Re: [PATCH v8] oom_kill.c: futex: Don't OOM reap the VMA containing the robust_list_head

From: Michal Hocko
Date: Fri Apr 08 2022 - 06:51:50 EST


On Fri 08-04-22 06:36:40, Nico Pache wrote:
>
>
> On 4/8/22 05:59, Michal Hocko wrote:
> > On Fri 08-04-22 05:40:09, Nico Pache wrote:
> >>
> >>
> >> On 4/8/22 05:36, Michal Hocko wrote:
> >>> On Fri 08-04-22 04:52:33, Nico Pache wrote:
> >>> [...]
> >>>> In a heavily contended CPU with high memory pressure the delay may also
> >>>> lead to other processes unnecessarily OOMing.
> >>>
> >>> Let me just comment on this part because there is likely a confusion
> >>> inlved. Delaying the oom_reaper _cannot_ lead to additional OOM killing
> >>> because the the oom killing is throttled by existence of a preexisting
> >>> OOM victim.
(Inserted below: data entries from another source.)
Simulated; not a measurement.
{"formula": "HfB", "space_group": "Pnma", "property": "pair of antisites", "of": {"defect": "B and Hf on each other's sites", "ends_as": "another defect, in which an exchanged atom lies far from the site that it was given", "charge": 0}, "method": {"name": "r²SCAN supercell, relaxed in a fixed cell", "program": "dft", "known_error": "It wasn't checked against measurement; in our tests larger cells changed it by up to 0.52 eV, and may change it by more where the two atoms aren't neighbours or leave their sites."}, "notes": ["Two nearby atoms of unlike elements, from among B and Hf, were exchanged in a supercell of 64 atoms that repeats every 9.8 Å, and all atoms were relaxed in the fixed cell.", "The values leave out spin–orbit coupling."], "caution": "Some of these results are doubtful; see the notes after them.", "values": {"energy_to_exchange_two_nearby_atoms_eV": 8.47}, "structure": {"cell": {"a": 6.522, "b": 3.218, "c": 4.921}, "sites": [["Hf", "4c", 0.1779, 0.25, 0.1253], ["B", "4c", 0.0292, 0.25, 0.5944]], "relaxed_in": "r²SCAN", "starting_structure": "a calculated one from the Alexandria database"}, "ground_state": {"method": "r²SCAN", "program": "dft", "energy_above_hull_meV_per_atom": 14, "magnetic_order": "none"}, "notes_on_the_results": {"notes": ["The cheapest pair that stays exchanged is B–Hf (4.08 Å), whose exchange takes 8.47 eV.", "The exchanged Hf ends 1.2 Å and the exchanged B ends 1.0 Å from the site that it was given, so the energy is that of what the swap turns into, and not of a plain pair of antisites. The distances that shorten by 0.4 Å or more, to under 3.6 Å, are 2 Hf–Hf from 4.11 to 3.05 Å, 1 B–Hf from 3.22 to 2.51 Å, 1 B–Hf from 3.48 to 2.61 Å, 1 B–Hf from 4.10 to 2.67 Å, 2 B–B from 2.52 to 1.79 Å, 1 B–B from 3.22 to 1.81 Å and 10 more, which may include new bonds. In all, 2 B and 1 Hf move by 1.0 to 2.0 Å.", "A learned potential (PET-OMat) gave DFT its first guesses, and found no other low minimum by pushing the atoms around this pair, leaving aside any in which it goes back. Also relaxed: B–Hf (4.10 Å), 0.04 eV higher. B–Hf (2.79 Å), B–Hf (2.51 Å), B–Hf (2.53 Å) and B–Hf (2.50 Å) don't count, since on relaxing one of the two atoms goes back to its own site. But the exchange of B–Hf (2.79 Å) then leaves another defect, with an atom of B 1.2 Å from the nearest B site. That takes only about 3.8 eV, on the relaxation's k-points and with no further check, so the crystal may disorder more easily than its swap suggests. Further pairs were relaxed only with that potential, which puts B–Hf (4.47 Å), B–Hf (4.37 Å), B–Hf (4.12 Å) and B–Hf (4.26 Å) higher, though it can misrank them."]}, "run_times": {"this_property": ["The learned potential PET-OMat, relaxations of a supercell with an antisite pair, 2 runs (64 atoms): 40 s (4 defect positions) and 2.0 min (6 defect positions) on 16 vCPUs.", "r²SCAN relaxation in a fixed cell, 4 runs (64 atoms, 3×3×3 k-mesh): from 6 s (5 steps) to 15 s (16 steps) on one H100 GPU, summing to 37 s.", "r²SCAN relaxation in a fixed cell, 3 runs (64 atoms, 3×3×3 k-mesh): from 4.9 min (20 steps) to 6.0 min (13 steps) on 16 vCPUs (Intel Xeon), summing to 16 min.", "r²SCAN single point, 2 runs (8 atoms): 13 s (216 k-points) and 21 s (1,536 k-points) on 4 vCPUs (Intel Xeon).", "r²SCAN single point, 2 runs (64 atoms, 192 k-points): 14 s each on one H100 GPU.", "Together these used 5.1 vCPU-hours and 65 s of an H100.", "Its runs, timed or not, include those on the perfect crystal."]}}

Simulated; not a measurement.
{"formula": "KAc2NpO6(O2)", "space_group": "P2/m", "property": "band gap", "method": {"name": "HSE06, without phonons or spin–orbit coupling, but for the values that name the coupling", "program": "dft", "known_error": "In our three tests on gaps that end in an empty f level, HSE06 without spin–orbit coupling lay 0 to 1.1 eV above the measured optical gap."}, "notes": ["The change that spin–orbit coupling makes to the gap is from HSE06 made self-consistent with it.", "Coordinates of k are in the reciprocal axes of the conventional cell."], "structure": {"cell": {"a": 4.247, "b": 8.719, "c": 5.517, "beta": 97.31}, "sites": [["K", "1a", 0, 0, 0], ["Ac", "2l", 0.5, 0.2773, 0.5], ["Np", "1b", 0, 0.5, 0], ["O", "2m", 0.4712, 0, 0.6324], ["O", "2n", 0.4239, 0.5, 0.2162], ["O", "4o", 0.0511, 0.3186, 0.7717]], "relaxed_in": "r²SCAN", "starting_structure": "a calculated one from the Alexandria database"}, "values": {"band_gap_eV": 2.41, "gap_type": "direct", "valence_top_at": "zone-boundary point k = (0.5, 0, 0)", "conduction_bottom_at": "zone-boundary point k = (0.5, 0, 0)", "least_direct_gap_eV": 2.41, "band_gap_with_spin_orbit_eV": 2.25, "gap_type_with_spin_orbit": "indirect, but nearly direct", "least_direct_gap_with_spin_orbit_eV": 2.26}, "ground_state": {"method": "r²SCAN", "program": "dft", "energy_above_hull_meV_per_atom": 92, "band_gap_eV": 0.85, "band_gap_with_spin_orbit_eV": 0.77, "magnetic_order": "none"}, "run_times": {"this_property": ["HSE06 single point with band energies, 2 runs (12 atoms): 54 s (24 k-points, bands at 1 k-point) and 9.9 min (84 k-points, bands at 6 k-points) on 16 vCPUs (Intel Xeon).", "HSE06+SOC single point with band energies (12 atoms, 24 k-points, bands at 1 k-point): 6.2 min on 32 vCPUs (Intel Xeon).", "Together these used 6.2 vCPU-hours."]}}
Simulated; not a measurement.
{"formula": "Ca10(PO4)6S", "space_group": "P-3", "property": "spin–orbit splittings at the band edges", "method": {"name": "r²SCAN with spin–orbit coupling", "program": "dft", "known_error": "In our tests on 11 semiconductors with no atom heavier than tellurium, r²SCAN's split-off energies were typically 5% under the measured ones (in Carrier and Wei, arXiv:cond-mat/0403409), while its gaps are usually too narrow, and its spin splittings have had only one test against measurement (Sakano et al., arXiv:1205.3005)."}, "notes": ["The bands, and so the gap, were made self-consistent with spin–orbit coupling, with no atom moved.", "The crystal has an inversion, which with time reversal keeps every level twofold, so no band's spins are split.", "The remaining notes are on the crystal's structure and ground state.", "The gap in r²SCAN is typically 20 to 30% too narrow, by our tests."], "structure": {"cell": {"a": 9.455, "c": 6.817}, "sites": [["Ca", "2d", "1/3", "2/3", 0.0137], ["Ca", "2d", "1/3", "2/3", 0.521], ["Ca", "6g", -0.0105, 0.2467, 0.2453], ["P", "6g", 0.0285, 0.6294, 0.2528], ["O", "6g", 0.069, 0.7632, 0.4076], ["O", "6g", 0.1006, 0.7138, 0.0557], ["O", "6g", 0.1153, 0.5314, 0.301], ["O", "6g", 0.1579, 0.4832, 0.7564], ["S", "1a", 0, 0, 0]], "relaxed_in": "r²SCAN", "starting_structure": "a calculated one from the Materials Project"}, "values": {"r²SCAN_gap_without_the_coupling_eV": 4.36, "r²SCAN_gap_with_the_coupling_eV": 4.34, "valence_top_at": "Γ", "conduction_bottom_at": "Γ", "valence_spin_splitting_meV": 0, "valence_spin_splitting_coefficient_α_eV_Å": 0, "conduction_spin_splitting_meV": 0, "conduction_spin_splitting_coefficient_α_eV_Å": 0}, "ground_state": {"method": "r²SCAN", "program": "dft", "energy_above_hull_meV_per_atom": 0, "magnetic_order": "none"}, "notes_on_the_results": {"notes": ["Without the coupling, neither edge is a threefold level that lies clear of the other bands, so no split-off energy is given."]}, "run_times": {"this_property": ["r²SCAN+SOC single point with band energies (41 atoms, 24 k-points, with a search for the band edges over many further k-points): 48 s on 16 vCPUs (AMD EPYC)."]}}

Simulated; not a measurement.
{"formula": "Hf4N3", "space_group": "I4/mmm", "property": "electric field gradients and quadrupole couplings", "method": {"name": "r²SCAN", "program": "dft", "known_error": "In our tests on 74 crystals, 83 quadrupole couplings of various elements lay typically 10% from the measured ones, and within 25% four times in five, though small ones can be far off."}, "notes": ["The gradients are for atoms at rest. Vzz is the tensor's principal value of largest size. A coupling is the size of eQVzz/h, for the isotope's tabulated quadrupole moment Q (Stone, IAEA, INDC(NDS)-0833, 2021). A site's number counts its element's sites in the structure's order.", "Spin–orbit coupling is left out, which can move the gradients at and beside Hf. In our tests it moved some heavy elements' by next to nothing, and Bi's in Bi₂Se₃ by over half."], "caution": "Some of these results are doubtful; see the notes after them.", "structure": {"cell": {"a": 4.514, "c": 9.092}, "sites": [["Hf", "4c", 0, 0.5, 0], ["Hf", "4e", 0, 0, 0.2399], ["N", "2a", 0, 0, 0], ["N", "4d", 0, 0.5, 0.25]], "relaxed_in": "r²SCAN", "starting_structure": "a calculated one from the Alexandria database"}, "values": {"sites": {"Hf1": {"Vzz_1e21_V_per_m2": 12.9, "asymmetry": 0.3, "isotope": "177Hf", "quadrupole_coupling_size_MHz": 1048, "highest_NQR_line_MHz": 222}, "Hf2": {"Vzz_1e21_V_per_m2": -1.1, "asymmetry": 0.0, "isotope": "177Hf", "quadrupole_coupling_size_MHz": 89.8, "highest_NQR_line_MHz": 19.3}, "N1": {"Vzz_1e21_V_per_m2": 0.33, "asymmetry": 0.0, "Vzz_axis": "along c (towards a neighbouring Hf)", "isotope": "14N", "quadrupole_coupling_size_MHz": 0.165, "highest_NQR_line_MHz": 0.124}, "N2": {"Vzz_1e21_V_per_m2": -0.19, "asymmetry": 0.0, "Vzz_axis": "along c (towards a neighbouring Hf)", "isotope": "14N", "quadrupole_coupling_size_MHz": 0.094, "highest_NQR_line_MHz": 0.07}}}, "ground_state": {"method": "r²SCAN", "program": "dft", "energy_above_hull_meV_per_atom": 76, "magnetic_order": "none"}, "notes_on_the_results": {"notes": ["At N2, a coarser mesh of k-points changes the gradient by 17%.", "By Löwdin's projections, N1's p orbital along the axis of Vzz holds 1.39 electrons, and the two across it 1.40 each on average; N2's p orbital along the axis of Vzz holds 1.41 electrons, and the two across it 1.41 each on average. These counts move charge from anions to cations, so they compare only between sites with like neighbours, and to about 0.03 electron. In our tests an imbalance of under 0.2 electron followed the gradient poorly.", "At Hf1 and Hf2, a coarser mesh of k-points may change the gradient by up to a quarter, or by 0.04 × 10²¹ V/m² where it is small.", "The remaining notes are on the crystal's structure and ground state.", "Another structure of this formula, one from the Materials Project in space group R3m, lies 23 meV per atom below the crystal."]}, "run_times": {"this_property": ["r²SCAN single point with electric field gradients (7 atoms, 4,500 k-points): 14 s on 16 vCPUs (AMD EPYC).", "r²SCAN single point with electric field gradients (7 atoms, 2,025 k-points): 24 s on 4 vCPUs (AMD EPYC).", "r²SCAN single point (7 atoms, 972 k-points): 19 s on 4 vCPUs (AMD EPYC).", "Together these used 6.6 vCPU-minutes."]}}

In other words as long as there is an alive victim no
> >>> further victims are not selected and the oom killer backs off. The
> >>> oom_repaer will hide the alive oom victim after it is processed.
> >>> The longer the delay will be the longer an oom victim can block a
> >>> further progress but it cannot really cause unnecessary OOMing.
> >> Is it not the case that if we delay an OOM, the amount of available memory stays
> >> limited and other processes that are allocating memory can become OOM candidates?
> >
> > No. Have a look at oom_evaluate_task (tsk_is_oom_victim check).
> Ok I see.
>
> Doesnt the delay then allow the system to run into the following case more easily?:
> pr_warn("Out of memory and no killable processes...\n");
> panic("System is deadlocked on memory\n");

No. Aborting the oom victim search (above mentioned) will cause
out_of_memory to bail out and return to the page allocator. As I've said
the only problem with delaying the oom_reaper is that _iff_ the oom
victim cannot terminate (because it is stuck somewhere in the kernel)
on its own then the oom situation (be it global, cpuset or memcg) will
take longer so allocating tasks will not be able to make a forward
progress.

--
Michal Hocko
SUSE Labs